CS 422 Notes 02

$ {y_n} = f({x_n})$ where $f$ is the fuction we assume exist and try to approximate.

$ \hat{y_n} = f^({x_n})$ where $ \hat{y_n} $ is the prediction and $ f^ $ is the model’s approximation.

If we try to get comparisons for a data instance, we try to find the best line that fits the data instance the best.

Ex: you will prefer a function over another function since data is closests to it.

What is overfitting?

Fits the training data REALLY well but does not do well on the predictions when using unknown data instances (it is only trained well on the training data that it has been working with).

What is underfitting?

Fits the trianing data loosely–not complex enough (or points do not fit well/overlap).

What is the common technique to find errors?

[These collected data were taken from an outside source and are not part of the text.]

Hg8Cd7WTe8S8 (P1), relaxed in r2SCAN+rVV10:
{"group": "P1", "cell": {"a": 9.875, "b": 10.046, "c": 11.443, "alpha": 118.13, "beta": 74.59, "gamma": 105.3}, "sites": [["Hg", "1a", 0.6246, 0.6255, 0.8753], ["Hg", "1a", 0.1426, 0.1, 0.3058], ["Hg", "1a", 0.5188, 0.7555, 0.3698], ["Hg", "1a", 0.1692, 0.1987, 0.781], ["Hg", "1a", 0.8526, 0.8823, 0.5848], ["Hg", "1a", 0.3619, 0.3902, 0.0923], ["Hg", "1a", 0.9278, -0.0633, 0.0223], ["Hg", "1a", 0.4859, 0.5119, 0.5487], ["W", "1a", 0.5856, 0.0834, 0.1772], ["Cd", "1a", 0.0399, 0.5221, 0.712], ["Cd", "1a", 0.6849, 0.2097, 0.5843], ["Cd", "1a", 0.0444, 0.6062, 0.1262], ["Cd", "1a", 0.769, 0.2788, 0.9304], ["Cd", "1a", 0.2387, 0.7391, 0.4817], ["Cd", "1a", 0.9139, 0.3921, 0.3494], ["Cd", "1a", 0.4285, 0.9249, 0.8168], ["Te", "1a", 0.407, 0.2702, 0.2822], ["Te", "1a", 0.8794, 0.7482, 0.7652], ["Te", "1a", 0.4549, 0.3689, 0.71], ["Te", "1a", -0.0813, 0.8619, 0.226], ["Te", "1a", 0.6313, 0.5402, 0.0737], ["Te", "1a", 0.1357, 0.9939, 0.5236], ["Te", "1a", 0.7354, 0.5983, 0.4058], ["Te", "1a", 0.212, 0.1064, 0.9567], ["S", "1a", 0.4939, 0.8813, 1.003], ["S", "1a", 0.9413, 0.2977, 0.507], ["S", "1a", 0.6045, 1.0392, 0.3404], ["S", "1a", 0.0233, 0.4193, 0.8838], ["S", "1a", 0.6661, 0.0614, 0.7268], ["S", "1a", 0.1464, 0.53, 0.2604], ["S", "1a", 0.8074, 0.191, 0.106], ["S", "1a", 0.2839, 0.675, 0.6579]]}

Hg8Cd7WTe8S8 (P1), relaxed in r2SCAN+rVV10:
{"group": "P1", "cell": {"a": 9.753, "b": 10.089, "c": 11.468, "alpha": 117.56, "beta": 74.45, "gamma": 105.68}, "sites": [["Hg", "1a", 0.6246, 0.6255, 0.8753], ["Hg", "1a", 0.1619, 0.061, 0.2954], ["Hg", "1a", 0.5503, 0.7143, 0.3263], ["Hg", "1a", 0.2164, 0.1913, 0.7442], ["Hg", "1a", 0.8769, 0.8473, 0.5653], ["Hg", "1a", 0.3816, 0.3648, 0.0799], ["Hg", "1a", 0.9778, -0.0926, -0.0171], ["Hg", "1a", 0.5068, 0.4761, 0.5153], ["W", "1a", 0.5988, 0.0516, 0.1494], ["Cd", "1a", 0.0584, 0.4912, 0.6777], ["Cd", "1a", 0.7084, 0.1656, 0.5462], ["Cd", "1a", 0.0806, 0.5837, 0.0873], ["Cd", "1a", 0.7957, 0.2434, 0.8967], ["Cd", "1a", 0.2728, 0.709, 0.4478], ["Cd", "1a", 0.9323, 0.3544, 0.3085], ["Cd", "1a", 0.4496, 0.8904, 0.7899], ["Te", "1a", 0.415, 0.245, 0.264], ["Te", "1a", 0.8918, 0.715, 0.7433], ["Te", "1a", 0.496, 0.3503, 0.6845], ["Te", "1a", -0.0544, 0.8325, 0.1906], ["Te", "1a", 0.6586, 0.5027, 0.0389], ["Te", "1a", 0.1618, 0.9627, 0.5014], ["Te", "1a", 0.7614, 0.5727, 0.3784], ["Te", "1a", 0.2431, 0.0845, 0.9182], ["S", "1a", 0.4771, 0.845, 0.9918], ["S", "1a", 0.9673, 0.2674, 0.4705], ["S", "1a", 0.6175, 1.0024, 0.3122], ["S", "1a", 0.0499, 0.3921, 0.8507], ["S", "1a", 0.6893, 0.0269, 0.6973], ["S", "1a", 0.1681, 0.5057, 0.2297], ["S", "1a", 0.8256, 0.1554, 0.0743], ["S", "1a", 0.3081, 0.6453, 0.6286]]}

Hg7Cd8AuTe8S8 (P1), relaxed in r2SCAN+rVV10:
{"group": "P1", "cell": {"a": 9.721, "b": 9.779, "c": 11.498, "alpha": 115.01, "beta": 75.86, "gamma": 107.94}, "sites": [["Au", "1a", 0.5665, 0.6479, 0.9478], ["Hg", "1a", 0.1087, 0.1182, 0.3858], ["Hg", "1a", 0.7496, 0.7546, 0.2481], ["Hg", "1a", 0.2659, 0.2623, 0.7452], ["Hg", "1a", 0.873, 0.8612, 0.6421], ["Hg", "1a", 0.3718, 0.3617, 0.1419], ["Hg", "1a", 0.9973, -0.013, -0.0128], ["Hg", "1a", 0.5061, 0.5079, 0.5185], ["Cd", "1a", 0.5906, 0.0385, 0.172], ["Cd", "1a", 0.0824, 0.547, 0.6774], ["Cd", "1a", 0.7072, 0.1666, 0.5512], ["Cd", "1a", 0.2174, 0.6524, 0.0467], ["Cd", "1a", 0.8424, 0.282, 0.9168], ["Cd", "1a", 0.3374, 0.7837, 0.42], ["Cd", "1a", 0.9608, 0.4076, 0.296], ["Cd", "1a", 0.4632, 0.9174, 0.791], ["Te", "1a", 0.4013, 0.2451, 0.31], ["Te", "1a", 0.8659, 0.7189, 0.8031], ["Te", "1a", 0.5504, 0.4039, 0.6918], ["Te", "1a", 0.0337, 0.871, 0.1605], ["Te", "1a", 0.6494, 0.4885, 0.0401], ["Te", "1a", 0.1514, 0.9942, 0.5474], ["Te", "1a", 0.7823, 0.6252, 0.4113], ["Te", "1a", 0.2779, 0.1274, 0.9139], ["S", "1a", 0.4487, 0.8404, 0.9834], ["S", "1a", 0.9606, 0.3211, 0.4803], ["S", "1a", 0.5868, 0.9464, 0.3552], ["S", "1a", 0.0903, 0.4437, 0.8512], ["S", "1a", 0.7176, 0.0647, 0.7237], ["S", "1a", 0.214, 0.5624, 0.2288], ["S", "1a", 0.8402, 0.1908, 0.0996], ["S", "1a", 0.3361, 0.6938, 0.6029]]}

Hg8Cd7MoTe8S8 (P1), relaxed in r2SCAN+rVV10:
{"group": "P1", "cell": {"a": 9.734, "b": 10.087, "c": 11.464, "alpha": 117.55, "beta": 74.47, "gamma": 105.67}, "sites": [["Hg", "1a", 0.6246, 0.6255, 0.8753], ["Hg", "1a", 0.1642, 0.0606, 0.2944], ["Hg", "1a", 0.5529, 0.7143, 0.3263], ["Hg", "1a", 0.218, 0.1926, 0.7431], ["Hg", "1a", 0.8774, 0.8485, 0.5662], ["Hg", "1a", 0.3826, 0.3639, 0.0785], ["Hg", "1a", 0.9765, -0.0881, -0.0159], ["Hg", "1a", 0.5084, 0.4771, 0.5156], ["Mo", "1a", 0.5968, 0.047, 0.1476], ["Cd", "1a", 0.0581, 0.4908, 0.676], ["Cd", "1a", 0.7098, 0.163, 0.5432], ["Cd", "1a", 0.0837, 0.5859, 0.085], ["Cd", "1a", 0.7969, 0.2434, 0.8971], ["Cd", "1a", 0.2738, 0.7086, 0.4456], ["Cd", "1a", 0.9334, 0.353, 0.3047], ["Cd", "1a", 0.4499, 0.8886, 0.7892], ["Te", "1a", 0.4162, 0.246, 0.2638], ["Te", "1a", 0.892, 0.716, 0.744], ["Te", "1a", 0.4984, 0.3497, 0.6831], ["Te", "1a", -0.0534, 0.8338, 0.1897], ["Te", "1a", 0.6597, 0.5033, 0.0386], ["Te", "1a", 0.1627, 0.9629, 0.5009], ["Te", "1a", 0.763, 0.5737, 0.3786], ["Te", "1a", 0.244, 0.0843, 0.9165], ["S", "1a", 0.4725, 0.8395, 0.9893], ["S", "1a", 0.9682, 0.2671, 0.468], ["S", "1a", 0.612, 1, 0.3128], ["S", "1a", 0.0509, 0.3927, 0.8493], ["S", "1a", 0.6894, 0.0275, 0.6974], ["S", "1a", 0.1694, 0.5062, 0.2276], ["S", "1a", 0.8252, 0.1565, 0.0747], ["S", "1a", 0.3083, 0.6446, 0.6266]]}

Square Loss - getting the squared values of predicted-actual values. Examples of Squared Loss Errors:

Squared Error (Quadratic Loss): $ L({x_n}) = {(y_n - \hat{y_n})^2}$
Sum of Squared Errors: $\sum_{n=1}^N({y_n}-\hat{y_n})^2$
Mean Squared Error: $ \frac{1}{N} \sum_{n=1}^{N} ({y_n}-\hat{y_n})^2$
Mean Absolute Error: $ \frac{1}{N} \sum_{n=1}^{N} |{y_n} - {\hat{y_n}}|$

What is Linear Regression?

The algorithm will try to optimize the parameters of the line–goal is to have the dataset fit into it.

Ex: $ {argmin}({x^2}) = 0$ where argmin is ${x}$
$\hat{\theta} = {argmin}MSE({\theta})$ where argmin is ${\theta}$

It returns theta that minimize mean squared error.

IMPORTANT TO REMEMBER: The more complex the model, the more you have to optimize parameters of the line.
For data in Mean Squared Error (MSE), if the data is fitted perfectly (where no margin of error exist ${y = \hat{y}}$), then MSE will ALWAYS be equal to 0.

Things to Note:

A low error on the training data does NOT guarantee a low error on the test data.
Underfitting - When the model is not complex enough to represent the training data well.
Overfitting - When the model is too complex that it fits the trianing data very well, but does not perform well on the test data (data it hasn’t seen before).
As the complexity of the model increases, the number of parameters increase as well.

What is Generalization?

It is how well the model performs on data it has not seen before (new/test data).